A Smartphone as Your Third Ear


March 27, 2014


: We humans are capable of remembering, recognizing, and acting upon hundreds of thousands of different types of acoustic events on a day-to-day basis. Decades of research on acoustic sensing have led to the creation of systems that now understand speech (e.g. a personal assistant like iPhone’s Siri, or the voice activated search feature from Google), recognizes the speaker, and finds a song (e.g., Shazam). However, apart from speech, music, and some application specific sounds, the problem of recognizing varieties of general-purpose sounds that a mobile device encounters all the time has remained unsolved. The goal of this research is to build a platform that automatically creates classifiers that recognize general-purpose acoustic events on mobile devices. As these classifiers are meant to run on mobile devices, the technical goals include energy-efficiency, meeting timing constraints, and leveraging the user contexts such as the location and position of the mobile device in order to improve the classification accuracy.

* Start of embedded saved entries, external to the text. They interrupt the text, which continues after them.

Calculated properties

Calculations on InTeI in P2₁/c, monoclinic with r2SCAN+rVV10 yield an elastic constant C11 of 16.4 GPa, an elastic constant C12 of 9.0 GPa, an elastic constant C13 of 11.4 GPa, an elastic constant C22 of 38.2 GPa, an elastic constant C23 of 14.2 GPa and an elastic constant C33 of 31.4 GPa.
With r²SCAN, we obtain for NiPd3Ge2 in Ibam an E_f of -0.4 eV/atom.
Calculations on Mn2AsP in Pmma with r²SCAN yield a spectral extent of optical hyperbolicity of 0.00 eV and an interband ε2 averaged over 800–2500 nm of 35.
Calculations on discandium carbide in P6₃/mmc, hexagonal with r²SCAN yield a bare plasma frequency ωpl of 2.10 eV, a vF,rms of 2.69 ×10⁵ m/s, a figure of merit ρ0λ of 30.9 ×10⁻¹⁶ Ω m², a smallest intraband plasma frequency of 1.49 eV, a highest plasma frequency ωp in any direction of 2.35 eV and a product of bulk resistivity and mean free path (ρ0λ) along the optimal axis of 24.3 ×10⁻¹⁶ Ω m².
When TlCuF<sub>2</sub> (No. 11) is calculated with r2SCAN+rVV10, the calculated direct band gap with SOC is 2.23 eV.
When Na<sub>4</sub>ZnP<sub>2</sub> (No. 166) is calculated with r2SCAN+rVV10, the effective hole mass parallel to the ab plane is 1.3 m₀ and the effective mass of holes in the c direction is 2.1 m₀.
When Lu<sub>3</sub>Ni<sub>5</sub>O<sub>12</sub> (No. 230) is calculated with r2SCAN+U, the net magnetization is 0.00 μB/atom.
When MnPd<sub>3</sub>Pt (No. 63) is calculated with DFT-r2SCAN, the mean Mn Bader volume is 10.4 Å^3, the mean Pd Bader volume is 15.8 Å^3 and the mean Pt Bader volume is 17.4 Å^3.
We ran DFT-r2SCAN on RhPd<sub>2</sub>Sn<sub>4</sub> (No. 166) and found that its real relative permittivity (n² − k²) at 633 nm is -1.2 and its imaginary dielectric function ε<sub>2</sub>(633 nm) is 21.
When Y<sub>2</sub>ScAgO (No. 123) is calculated with DFT-r2SCAN, the Y 4d orbital occupancy per atom is 2.1, the occupied Y 4d band centre relative to E<sub>F</sub> is -1.84 eV, the Sc 3d orbital occupancy per atom is 1.7, the occupied Sc 3d band centre relative to E<sub>F</sub> is -1.78 eV, the Ag 4d orbital occupancy per atom is 9.7 and the occupied Ag 4d band centre relative to E<sub>F</sub> is -4.87 eV.
We ran DFT-HSE06 on NaSrPuCl<sub>6</sub> (No. 163) and found that its calculated smallest direct gap is 3.70 eV.
We ran r2SCAN+U shifted to the HSE06 gap on Ba<sub>2</sub>YWO<sub>6</sub> (No. 166) and found that its n<sub>⊥c</sub> (λ = 589 nm) is 2.02 and its refractive index for 589 nm light polarised parallel to the c-axis is 2.04.
We ran DFT-r2SCAN on YRu2SiP (I4mm) and found that its C11 is 328 GPa, its C12 is 131 GPa, its C13 is 95.8 GPa, its C33 is 264 GPa, its C44 is 98.6 GPa and its C66 is 147 GPa.
We ran r2SCAN with spin–orbit coupling on Sr<sub>2</sub>Bi<sub>2</sub>O<sub>7</sub> (No. 74) and found that its valence-band spin-splitting energy is 0.00 meV, its spin-splitting parameter α of the valence band is 0.00 eV Å, its conduction-band spin splitting is 0.00 meV and its SOC-induced spin-splitting parameter α (conduction band) is 0.00 eV Å.
When Ce2PuTaN5 (Cmc21) is calculated with DFT-r2SCAN, the saturation magnetisation μ_0M_s is 0.53 T and the P(E<sub>F</sub>) is 98 %.
We ran DFT-r2SCAN on PrGa<sub>2</sub>Al<sub>2</sub> (No. 139) and found that its ρλ along the worst axis is 15.3 ×10⁻¹⁶ Ω m².
When RbTlMoBr<sub>6</sub> (No. 163) is calculated with r2SCAN+U+rVV10, the effective hole mass parallel to the ab plane is 12 m₀ and the effective mass of holes in the c direction is 31 m₀.
When K<sub>3</sub>HfS<sub>3</sub> (No. 12) is calculated with r2SCAN+rVV10, the energy above hull (E<sub>hull</sub>) is 62 meV/atom, the E<sub>coh</sub> is 4.17 eV/atom, the density ρ is 3.13 g/cm³ and the formation energy E<sub>f</sub> calculated with spin–orbit coupling (SOC) is -1.496 eV/atom.
When Li<sub>4</sub>CeSm<sub>3</sub>S<sub>8</sub> (No. 166) is calculated with DFT-r2SCAN, the separation of the two highest valence bands in the VBM spin channel is 1.81 eV and the ΔE to VB top of opposite spin is 1.80 eV.
When ScGeNbO6 (P42nm) is calculated with DFT-HSE06, the calculated energy gap is 3.65 eV.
Q: What does GGA-PBEsol give for a (010)-oriented surface of AgPd₅ (space group Cmmm, no. 65) (5.9 Å thick)?
A: The workfunction is 5.20 eV.

Q: What does LDA give for a (100) film of YNi2Zn4 (about 10 Å thick (on the ordered crystal's own axes), with Mg for the outermost Zn)?
A: The workfunction is 3.72 eV.

Task: estimate the r²SCAN result for the (10-10) surface of Ti6GeSi2 (space group P-62m) (5.9 Å film).
Answer: workfunction 4.06 eV

Q: What does GGA-PBEsol give for the (110) surface of Sc5RhGa4 (space group P4/mmm) (9.3 Å film)?
A: The workfunction is 3.80 eV.

Q: What does GGA-PBEsol give for a (101) film of CaCu4Zn4 (about 11 Å thick (on the ordered crystal's own axes))?
A: The workfunction is 4.24 eV.

Task: estimate the BLYP result for a (100)-oriented surface of IrMgGe (space group P4/nmm, no. 129) (10.2 Å thick).
Answer: workfunction 3.66 eV

Task: estimate the GGA-PBEsol result for a (100)-oriented surface of AgMgSr₆ (space group I4/mmm, no. 139) (5.7 Å thick).
Answer: workfunction 2.58 eV

Task: estimate the r²SCAN result for a (112̄0)-oriented surface of tungsten diboride (WB₂) (space group R3̄m, no. 166) (7.5 Å thick).
Answer: workfunction 4.92 eV

Q: What does r²SCAN give for a (110)-oriented surface of NiThSi (space group I4₁md, no. 109) (5.7 Å thick)?
A: The workfunction is 3.48 eV.

Task: estimate the r2SCAN+rVV10 result for the (10-10) surface of Sc2ZnAl3 (space group P63/mmc) (13.8 Å film).
Answer: workfunction 3.71 eV

Task: estimate the mBEEF result for the (010) surface of TiRh6Al5 (space group Cmmm) (19.0 Å film).
Answer: workfunction 5.08 eV

Task: estimate the HSE12 result for the (100) surface of Y2Au2Bi (space group P4/mbm) (11.8 Å film).
Answer: workfunction 3.62 eV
Computed values

Formula & Space group & System & Functional & Remark & Result \\
\hline
orthorhombic In$_4$AlPAs$_4$ & Imm2 & +3% uniaxial strain along [100] & HSE06 & - & lattice constant a 4.352 Å; lattice constant b 4.223 Å; lattice constant c 29.46 Å; density 5.012 g/cm³; mean distance to the nearest neighbour 2.576 Å; shortest distance from As to its first shell of neighbours 2.495 Å \\
orthorhombic cobalt monosilicide (CoSi) & Immm & +2.25% shear strain between [010] and [001] & AM05 & - & calculated band gap 0.00 eV \\
SrCaZnN2 & I4mm & - & SevenNet-l3i5 (machine-learned potential) & - & volume 18.0 Å³/atom \\
cubic TiZrMo$_4$ & F$\bar{4}$3m & - & PBEsol & - & volume 17.1 Å³/atom \\
orthorhombic KInO$_2$ & Pna2$_1$ & - & r2SCAN & - & electron effective mass 0.37 m_e \\
cubic SiN$_2$ & Pa$\bar{3}$ & +1% uniaxial strain along [111] & N12 & - & volume 7.1 Å³/atom \\
trigonal HfZr$_4$S$_3$Se$_7$ & P3m1 & - & HSE06+D3(BJ) & - & calculated band gap 1.01 eV \\
rhombohedral zirconium disulphide (ZrS$_2$) & R$\bar{3}$m & - & HSE06+D3(BJ) & - & volume 21.9 Å³/atom \\
GaB4As3Sb2 & R3m & - & PET-OMat-S (machine-learned potential) & - & formation energy 0.22 eV/atom \\
tetragonal SrTiNiAs$_2$ & I$\bar{4}$m2 & - & PBEsol & - & formation energy -0.91 eV/atom \\
orthorhombic ZrRhPdCu & Pmmm & - & LDA & doubtful: it includes the strain energy of another functional's geometry & formation energy -0.66 eV/atom \\
orthorhombic Na$_4$AuBr$_3$ & Cmmm & - & LDA (VWN) & - & hole mass (harmonic mean over directions) 0.799 m_e \\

DFT results

Crystal & Space group & System & Functional & Result \\
\hline
Au$_4$In$_7$Bi & #38 & +1.6% biaxial strain in the (100) plane & GGA-PBE & length of lattice vector a 4.672 angstrom; lattice parameter b 9.734 angstrom; length of lattice vector c 13.63 angstrom; calculated density 9.647 g/cm3; avg. NN distance r$_{NN}$ 2.895 angstrom; minimum distance from In to its nearest neighbors 2.870 angstrom \\
LaIn$_2$Sn & #123 & +1% biaxial strain in the (110) plane & GGA-PBE & length of lattice vector a 4.739 angstrom; length of lattice vector c 4.991 angstrom; calculated density 7.220 g/cm3; avg. NN distance r$_{NN}$ 3.322 angstrom; minimum distance from La to its nearest neighbors 3.322 angstrom; maximum distance from La to its first-shell neighbors 3.441 angstrom \\
ScMn$_2$Al$_9$ & #191 & - & GGA-PBE & length of lattice vector a 8.591 angstrom; length of lattice vector c 2.969 angstrom \\
InGa$_2$AlSb$_4$ & #160 & +3% biaxial strain in the (0001) plane & r²SCAN & length of lattice vector a 4.552 angstrom; length of lattice vector c 42.78 angstrom; calculated density 4.986 g/cm3; avg. NN distance r$_{NN}$ 2.697 angstrom; minimum distance from Al to its nearest neighbors 2.670 angstrom; maximum distance from Al to its first-shell neighbors 2.749 angstrom \\
Bi$_2$VO$_5$ & #36 & - & PBE+U & length of lattice vector a 15.84 angstrom; lattice parameter b 5.731 angstrom; length of lattice vector c 5.656 angstrom \\
HfZrO4 & P-4m2 & at 4 GPa & GGA-PBEsol & length of lattice vector a 3.551 angstrom; length of lattice vector c 5.107 angstrom; calculated density 8.606 g/cm3; avg. NN distance r$_{NN}$ 2.066 angstrom; minimum distance from O to its nearest neighbors 2.060 angstrom; maximum distance from O to its first-shell neighbors 2.072 angstrom \\
Ta$_2$NS & #38 & +2.4% uniaxial strain along [010] & GGA-PBEsol & length of lattice vector a 5.926 angstrom; lattice parameter b 9.379 angstrom; length of lattice vector c 6.010 angstrom; calculated density 12.17 g/cm3; avg. NN distance r$_{NN}$ 2.161 angstrom; minimum distance from N to its nearest neighbors 1.973 angstrom \\
ordered Cd$_{0.5}$Hg$_{0.5}$O & #123 & +1.6% biaxial strain in the (001) plane & GGA-PBE & length of lattice vector a 3.492 angstrom; length of lattice vector c 4.731 angstrom; calculated density 9.933 g/cm3; avg. NN distance r$_{NN}$ 2.365 angstrom; minimum distance from O to its nearest neighbors 2.365 angstrom; maximum distance from O to its first-shell neighbors 2.469 angstrom \\
HfZrTi2O8 & Pmm2 & - & GGA-PBEsol & length of lattice vector a 3.475 angstrom; lattice parameter b 6.945 angstrom; length of lattice vector c 5.135 angstrom; calculated density 6.612 g/cm3; avg. NN distance r$_{NN}$ 1.979 angstrom \\
Be2NiZnAl2 & Pm & at 12 GPa & GGA-PBE & length of lattice vector a 5.367 angstrom; lattice parameter b 4.702 angstrom; length of lattice vector c 6.204 angstrom; calculated density 4.544 g/cm3; avg. NN distance r$_{NN}$ 2.216 angstrom \\
In$_2$GeSiO$_7$ & #8 & -3% uniaxial strain along [100] & GGA-PBEsol & length of lattice vector a 6.402 angstrom; lattice parameter b 8.869 angstrom; length of lattice vector c 4.883 angstrom; calculated density 5.405 g/cm3; avg. NN distance r$_{NN}$ 1.765 angstrom; minimum distance from In to its nearest neighbors 2.085 angstrom \\
TiSi$_2$O$_6$ & #21 & at 12 GPa & GGA-PBE & length of lattice vector a 5.015 angstrom; lattice parameter b 8.925 angstrom; length of lattice vector c 5.785 angstrom; calculated density 2.566 g/cm3; avg. NN distance r$_{NN}$ 1.616 angstrom; average nearest-neighbor distance at the 4-coordinate Ti site 1.777 angstrom \\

{"compound": "single Ag atom on S-deficient freestanding monolayer 1H-WS₂, two neighbouring S atoms removed from the top surface", "method": "RPBE on r2SCAN+rVV10 geometries", "remark": "not checked against measurements", "penetration barrier from above, relative to the landing site [eV]": 6.35, "energy barrier for penetration through the sheet from below, measured from the landing site [eV]": 5.20}
{"compound": "single Ir atom on free-standing graphene with a divacancy co-doped by N and O alternating over its 4 rim sites", "method": "r2SCAN+rVV10", "remark": "not checked against measurements; the atom falls into the opening, which then holds it; leaving the opening costs more", "energy barrier for passing through the monolayer from the landing site [eV]": 0.00}
{"compound": "single Au adatom on a free-standing pristine 1T-PtSe₂ monolayer", "method": "r2SCAN+rVV10", "remark": "not checked against measurements", "energy barrier for passing through the monolayer from the landing site [eV]": 2.34}
{"compound": "Li adatom on a free-standing 1H-MoS₂ monolayer containing a single top-layer S vacancy", "method": "RPBE on r2SCAN+rVV10 geometries", "remark": "not checked against measurements; assumes that the spin changes freely", "penetration barrier from above, relative to the landing site [eV]": 5.06, "energy barrier for penetration through the sheet from below, measured from the landing site [eV]": 4.93}
{"compound": "antimony adatom on freestanding polycrystalline-type graphene with a 21.8° tilt grain boundary of pentagon-heptagon (5-7) dislocations", "method": "r2SCAN+rVV10", "remark": "not checked against measurements; assumes that the spin changes freely", "energy barrier for passing through the monolayer from the landing site [eV]": 8.06}
{"compound": "one Zr adatom on unsupported graphene with a double vacancy whose 4 dangling bonds are each capped by one H", "method": "RPBE on r2SCAN+rVV10 geometries", "remark": "not checked against measurements; leaving the opening costs more", "energy barrier for passing through the monolayer from the landing site [eV]": 1.30}
{"compound": "one platinum atom on an unsupported InSe monolayer with one selenium vacancy on the upper side", "method": "rev-vdW-DF2 on r2SCAN+rVV10 geometries", "remark": "not checked against measurements; a trap on the path costs more to leave; from below, a trap on the path costs more to leave", "penetration barrier from above, relative to the landing site [eV]": 1.94, "energy barrier for penetration through the sheet from below, measured from the landing site [eV]": 0.48}
{"compound": "one Zn atom on free-standing pristine monolayer h-BN", "method": "rev-vdW-DF2 on r2SCAN+rVV10 geometries", "remark": "not checked against measurements", "energy barrier for passing through the monolayer from the landing site [eV]": 7.97}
Simulation summary

Q: What does r²SCAN+rVV10 give for ZnCuCa₂ [#194]?
A: The formation energy from the elements is -0.1 eV atom⁻¹.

Calculated properties

According to PBEsol, the (11-20) surface of BaCaAs2 [P-6m2] (9.5 Å film) has a surface energy γ of 0.79 J m⁻².

According to MACE-MPA-0 (machine-learned potential), Pb₅S₃SeTe(100) surface [Imm2] (film thickness 4.3 Å) has a surface energy γ of 0.15 J m⁻².

At the r2SCAN level, Al₂Fe₃B₂(100) surface [Cmmm] (film thickness 7.2 Å) (remark: doubtful) shows a surface energy γ of 2.64 J m⁻².

According to PBEsol, the (10-11) surface of Au6Cu7 [R-3m] (8.4 Å film) has a surface energy γ of 1.31 J m⁻².

At the MACE-MPA-0 (machine-learned potential) level, CoMoVTi(110) surface [F4̄3m] (film thickness 10.5 Å) shows a surface energy γ of 2.37 J m⁻².

According to MACE-MPA-0 (machine-learned potential), the (010) surface of Zr2VN3 [Immm] (8.9 Å film) has a surface energy γ of 1.35 J m⁻².

According to PET-OMat-S (machine-learned potential), Ni₅Ir(010) surface [Cm] (film thickness 6.4 Å) has a surface energy γ of 2.39 J m⁻².

According to HSE06, FeP₄(010) surface [C222₁] (film thickness 10.1 Å) (remark: doubtful: it includes the strain energy of another functional's geometry) has a surface energy γ of 1.84 J m⁻².

At the PBEsol level, Al₂PtBa(001) surface [Cmcm] (film thickness 14.6 Å) shows a surface energy γ of 1.07 J m⁻².

According to PBEsol, HgZrS₂(112̄0) surface [R3̄m] (film thickness 5.4 Å) has a surface energy γ of 0.80 J m⁻².

At the WC level, the (101) surface of Ti4CoPd [P4/mmm] (11.4 Å film) (remark: doubtful: it includes the strain energy of another functional's geometry) shows a surface energy γ of 2.38 J m⁻².

At the r2SCAN level, the (11-20) surface of BaOsF6 [R-3] (11.2 Å film) shows a surface energy γ of 0.26 J m⁻².

According to PET-OMat-S (machine-learned potential), MnK₂H₆(110) surface [Fm3̄m] (film thickness 8.6 Å) has a surface energy γ of 0.16 J m⁻².

At the PBEsol level, MoO₂(311) surface [Fm3̄m] (film thickness 8.9 Å) shows a surface energy γ of 1.99 J m⁻².

According to mBEEF, HgBa₂O₂Br₂(010) surface [C2/m] (film thickness 8.5 Å) (remark: doubtful: it includes the strain energy of another functional's geometry) has a surface energy γ of 0.42 J m⁻².

According to PET-OMAD-S (machine-learned potential), Sn₂Zn₂Ca(100) surface [I4/mmm] (film thickness 4.5 Å) has a surface energy γ of 0.56 J m⁻².

At the r2SCAN level, HfCu₂BaSe₄(100) surface [I222] (film thickness 12.6 Å) shows a surface energy γ of 0.44 J m⁻².

At the HSE06 level, AlCu₁₁(101̄0) surface [P6̄2m] (film thickness 3.8 Å) (remark: doubtful: it includes the strain energy of another functional's geometry) shows a surface energy γ of 1.50 J m⁻².

According to vdW-DF2, PtCoIr₂(110) surface [P4mm] (film thickness 5.7 Å) (remark: doubtful: it includes the strain energy of another functional's geometry) has a surface energy γ of 1.78 J m⁻².

At the PBEsol level, ZnPt₂Fe(110) surface [P4/mmm] (film thickness 3.9 Å) shows a surface energy γ of 2.16 J m⁻².

According to r2SCAN, Pb₂SeTe(100) surface [Pmn2₁] (film thickness 6.8 Å) has a surface energy γ of 0.42 J m⁻².

According to HSE12s, Sn₆Au₂Pd(100) surface [C2/m] (film thickness 10.1 Å) (remark: doubtful: it includes the strain energy of another functional's geometry) has a surface energy γ of 0.64 J m⁻².

According to HSE06, Al₂ZnSc₃(110) surface [P4/mmm] (film thickness 7.0 Å) (remark: doubtful: it includes the strain energy of another functional's geometry) has a surface energy γ of 1.43 J m⁻².

According to r2SCAN, the (101) surface of Ti5ZnSb2 [I4/mcm] (6.9 Å film) has a surface energy γ of 1.66 J m⁻².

With this goal in mind, we have built a general-purpose, energy-efficient, and context-aware acoustic event detection platform for mobile devices called – ‘Auditeur. Auditeur enables mobile application developers to have their app register for and get notified on a wide variety of acoustic events. Auditeur is backed by a cloud service to store crowd-contributed sound clips and to generate an energy-efficient and context-aware classification plan for the mobile device. When an acoustic event type has been registered, the mobile device instantiates the necessary acoustic processing modules and wires them together to dynamically form an acoustic processing pipeline in accordance to the classification plan. The mobile device then captures, processes, and classifies acoustic events locally and efficiently. Our analysis on user-contributed empirical data shows that Auditeur’s energy-aware acoustic feature selection algorithm is capable of increasing the device-lifetime by 33.4%, sacrificing less than 2% of the maximum achievable accuracy. We implement seven apps with Auditeur, and deploy them in real-world scenarios to demonstrate that Auditeur is versatile, 11.04% − 441.42% less power hungry, and 10.71% − 13.86% more accurate in detecting acoustic events, compared to state-of-the-art techniques. We perform a user study involving 15 participants to demonstrate that even a novice programmer can implement the core logic of an interesting app with Auditeur in less than 30 minutes, using only 15 – 20 lines of Java code.


Shahriar Nirjon

Shahriar Nirjon is a doctoral candidate in the department of Computer Science at the University of Virginia. Shahriar received a MCS (2011) from UVA, and a M.Sc. (2008) and a B.Sc. (2006) from the Bangladesh University of Engineering and Technology (BUET). Shahriar was an intern at Microsoft Research (Redmond, WA, 2013), Microsoft (Redmond, WA, 2011), and Deutsche Telekom Lab (Los Altos, CA, 2010). Before grad school, he was a Lecturer in the department of Computer Science and Engineering at the Bangladesh University of Engineering and Technology (2007-08). Shahriar is an experimental computer scientist who likes to build systems with sensors, mobile devices and back-end cloud-services. His primary research interest is in sensing and mobile Computing, which has an overlap with cyber-physical systems, applied machine learning, and human centered computing (e.g. health and wellness monitoring applications). During his PhD, Shahriar published seven flagship papers in top conferences in sensing, mobile computing, real-time computing, and pervasive computing, patented two of his works, won a best paper award (RTAS 2012), and won an outstanding graduate student award for research from the CS department at the UVA. Shahriar’s future research interest includes – smart devices and the Internet of Things, and big sensor data mining.